DOCUMENT EXCERPT ->
--
All we need to do to challenge that idea is look at some married couples. Marriage doesn’t automatically mean readiness. I could share plenty of examples, starting with myself. What truly matters to God is that you surround yourself with the right people, but the only way to attract them is by becoming the right person in your heart. That’s the only thing you can control. You may not always have power over who enters your life, but you can control the kind of person you are.

We all have random childhood memories that somehow stick with us, even when we wish we could forget them to make room for more important things—like remembering our children’s names. One of mine is from sixth grade, during the Berkeley County writing test. I still remember the prompt almost word for word:

“Imagine you are on an adventure with your friends, and during this journey, you discover a valuable and unusual object. Describe the object.”

A few weeks later, our teacher returned with our graded tests and made an unexpected announcement:

“In all my years of teaching, I’ve never seen this happen before, but every single one of you failed the test.”

We laughed, thinking it was a joke. She continued:

“You wrote beautiful essays, filled with vivid details about your journey with your friends. But that wasn’t the assignment. The prompt wasn’t to describe the journey—it was to describe the object.”

Many of us wrote about exploring the woods, sailing across the sea, or even flying through space. But none of us described the object.
--
INSTRUCTIONS ->
A - According to the document excerpt, in which grade did the narrator take the Berkeley County writing test?
B - Decide whether each of these statements agrees with the document excerpt, answering yes or no and quoting the words that settle it: (i) The teacher had seen a whole class fail the test before. (ii) The prompt asked for a description of the object. (iii) Some of the students described the object in their essays.
--
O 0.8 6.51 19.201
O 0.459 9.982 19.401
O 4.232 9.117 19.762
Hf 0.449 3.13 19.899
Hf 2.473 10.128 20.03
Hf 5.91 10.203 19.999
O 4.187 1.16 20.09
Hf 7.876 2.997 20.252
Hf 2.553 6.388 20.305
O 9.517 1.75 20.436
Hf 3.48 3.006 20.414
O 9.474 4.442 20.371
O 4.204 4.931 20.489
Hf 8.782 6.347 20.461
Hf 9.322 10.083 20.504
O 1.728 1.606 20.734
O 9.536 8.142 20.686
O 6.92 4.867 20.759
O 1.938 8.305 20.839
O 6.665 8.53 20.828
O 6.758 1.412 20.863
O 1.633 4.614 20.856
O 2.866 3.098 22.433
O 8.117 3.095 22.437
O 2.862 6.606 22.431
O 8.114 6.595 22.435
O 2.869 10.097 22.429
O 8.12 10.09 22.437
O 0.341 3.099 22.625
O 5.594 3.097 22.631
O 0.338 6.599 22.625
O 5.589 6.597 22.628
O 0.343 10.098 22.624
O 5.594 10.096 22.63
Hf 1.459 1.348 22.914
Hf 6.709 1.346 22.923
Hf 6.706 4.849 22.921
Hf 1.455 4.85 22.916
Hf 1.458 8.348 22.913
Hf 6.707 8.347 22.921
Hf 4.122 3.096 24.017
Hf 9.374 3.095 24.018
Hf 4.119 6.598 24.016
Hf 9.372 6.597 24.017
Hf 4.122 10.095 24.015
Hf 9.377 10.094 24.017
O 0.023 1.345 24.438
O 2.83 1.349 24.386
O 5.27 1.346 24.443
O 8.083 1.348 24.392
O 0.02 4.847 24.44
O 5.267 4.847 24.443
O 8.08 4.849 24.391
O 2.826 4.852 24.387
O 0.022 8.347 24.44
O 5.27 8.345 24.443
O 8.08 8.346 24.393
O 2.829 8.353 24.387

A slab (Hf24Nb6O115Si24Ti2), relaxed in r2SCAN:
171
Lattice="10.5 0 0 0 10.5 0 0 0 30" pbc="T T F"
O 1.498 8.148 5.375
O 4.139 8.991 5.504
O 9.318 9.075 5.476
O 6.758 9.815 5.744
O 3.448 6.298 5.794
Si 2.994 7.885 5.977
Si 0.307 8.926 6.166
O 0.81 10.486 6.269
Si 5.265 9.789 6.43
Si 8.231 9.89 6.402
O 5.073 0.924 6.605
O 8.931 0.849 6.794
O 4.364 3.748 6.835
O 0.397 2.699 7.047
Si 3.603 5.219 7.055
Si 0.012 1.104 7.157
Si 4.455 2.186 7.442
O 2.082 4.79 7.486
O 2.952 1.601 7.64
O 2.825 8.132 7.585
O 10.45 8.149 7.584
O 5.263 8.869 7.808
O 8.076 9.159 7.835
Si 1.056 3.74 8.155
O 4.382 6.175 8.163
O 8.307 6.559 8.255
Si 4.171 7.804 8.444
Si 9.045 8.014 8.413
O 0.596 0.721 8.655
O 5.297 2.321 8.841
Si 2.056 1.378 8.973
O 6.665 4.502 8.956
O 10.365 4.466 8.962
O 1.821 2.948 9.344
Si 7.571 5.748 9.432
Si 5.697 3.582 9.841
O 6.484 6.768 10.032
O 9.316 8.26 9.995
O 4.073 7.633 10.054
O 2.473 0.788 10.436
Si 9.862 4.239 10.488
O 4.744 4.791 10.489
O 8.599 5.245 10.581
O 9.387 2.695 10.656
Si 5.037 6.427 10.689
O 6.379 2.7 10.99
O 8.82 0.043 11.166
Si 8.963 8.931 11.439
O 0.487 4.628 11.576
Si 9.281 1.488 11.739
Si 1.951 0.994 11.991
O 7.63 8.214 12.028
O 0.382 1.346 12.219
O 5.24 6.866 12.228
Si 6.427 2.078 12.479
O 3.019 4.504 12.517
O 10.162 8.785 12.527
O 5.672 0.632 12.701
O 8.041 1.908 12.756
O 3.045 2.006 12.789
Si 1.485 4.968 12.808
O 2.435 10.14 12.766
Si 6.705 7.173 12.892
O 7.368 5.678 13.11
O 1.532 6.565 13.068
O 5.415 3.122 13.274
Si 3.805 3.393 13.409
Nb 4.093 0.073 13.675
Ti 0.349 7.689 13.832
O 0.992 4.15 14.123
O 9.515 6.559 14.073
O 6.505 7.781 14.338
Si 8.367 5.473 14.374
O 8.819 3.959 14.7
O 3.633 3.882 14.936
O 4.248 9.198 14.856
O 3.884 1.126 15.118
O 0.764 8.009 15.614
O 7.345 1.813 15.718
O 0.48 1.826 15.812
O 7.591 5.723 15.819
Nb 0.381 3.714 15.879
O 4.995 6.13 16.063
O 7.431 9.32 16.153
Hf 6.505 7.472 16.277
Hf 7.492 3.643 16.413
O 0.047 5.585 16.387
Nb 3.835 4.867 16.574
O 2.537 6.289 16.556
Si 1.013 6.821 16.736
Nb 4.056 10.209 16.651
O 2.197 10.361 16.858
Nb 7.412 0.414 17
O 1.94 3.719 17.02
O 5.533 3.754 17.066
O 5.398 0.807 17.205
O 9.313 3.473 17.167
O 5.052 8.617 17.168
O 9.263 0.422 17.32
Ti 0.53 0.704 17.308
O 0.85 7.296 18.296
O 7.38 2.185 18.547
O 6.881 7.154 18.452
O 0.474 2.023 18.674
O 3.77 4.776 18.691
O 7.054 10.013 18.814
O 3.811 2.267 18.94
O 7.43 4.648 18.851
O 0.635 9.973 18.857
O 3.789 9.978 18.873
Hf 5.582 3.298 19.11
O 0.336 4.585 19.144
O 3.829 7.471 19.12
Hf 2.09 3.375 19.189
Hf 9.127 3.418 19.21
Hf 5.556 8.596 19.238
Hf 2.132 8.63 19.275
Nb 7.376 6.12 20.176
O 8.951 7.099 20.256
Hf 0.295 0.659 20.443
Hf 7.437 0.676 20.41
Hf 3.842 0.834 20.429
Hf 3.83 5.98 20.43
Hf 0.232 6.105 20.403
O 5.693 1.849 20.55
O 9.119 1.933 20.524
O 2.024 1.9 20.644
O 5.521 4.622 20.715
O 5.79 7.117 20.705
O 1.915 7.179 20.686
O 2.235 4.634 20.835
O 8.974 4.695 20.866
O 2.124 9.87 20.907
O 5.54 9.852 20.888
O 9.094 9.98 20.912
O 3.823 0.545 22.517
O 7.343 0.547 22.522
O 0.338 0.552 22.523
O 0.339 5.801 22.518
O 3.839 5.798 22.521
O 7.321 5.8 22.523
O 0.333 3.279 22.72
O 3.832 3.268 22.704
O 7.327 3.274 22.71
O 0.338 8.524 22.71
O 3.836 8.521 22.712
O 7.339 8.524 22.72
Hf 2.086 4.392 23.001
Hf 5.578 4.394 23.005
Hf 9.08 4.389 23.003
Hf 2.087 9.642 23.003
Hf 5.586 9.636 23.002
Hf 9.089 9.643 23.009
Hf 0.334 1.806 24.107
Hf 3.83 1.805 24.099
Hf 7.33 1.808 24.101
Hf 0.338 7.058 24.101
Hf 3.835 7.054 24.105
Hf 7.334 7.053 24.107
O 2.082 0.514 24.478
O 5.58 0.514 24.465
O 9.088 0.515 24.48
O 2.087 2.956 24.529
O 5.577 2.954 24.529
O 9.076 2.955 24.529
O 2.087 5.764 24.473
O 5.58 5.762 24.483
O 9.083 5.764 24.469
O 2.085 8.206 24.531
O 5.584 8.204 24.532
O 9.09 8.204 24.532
--
ANSWERS BY TASK ->
A - Sixth grade.

B - (i) No: "In all my years of teaching, I’ve never seen this happen before". (ii) Yes: "Describe the object." (iii) No: "But none of us described the object."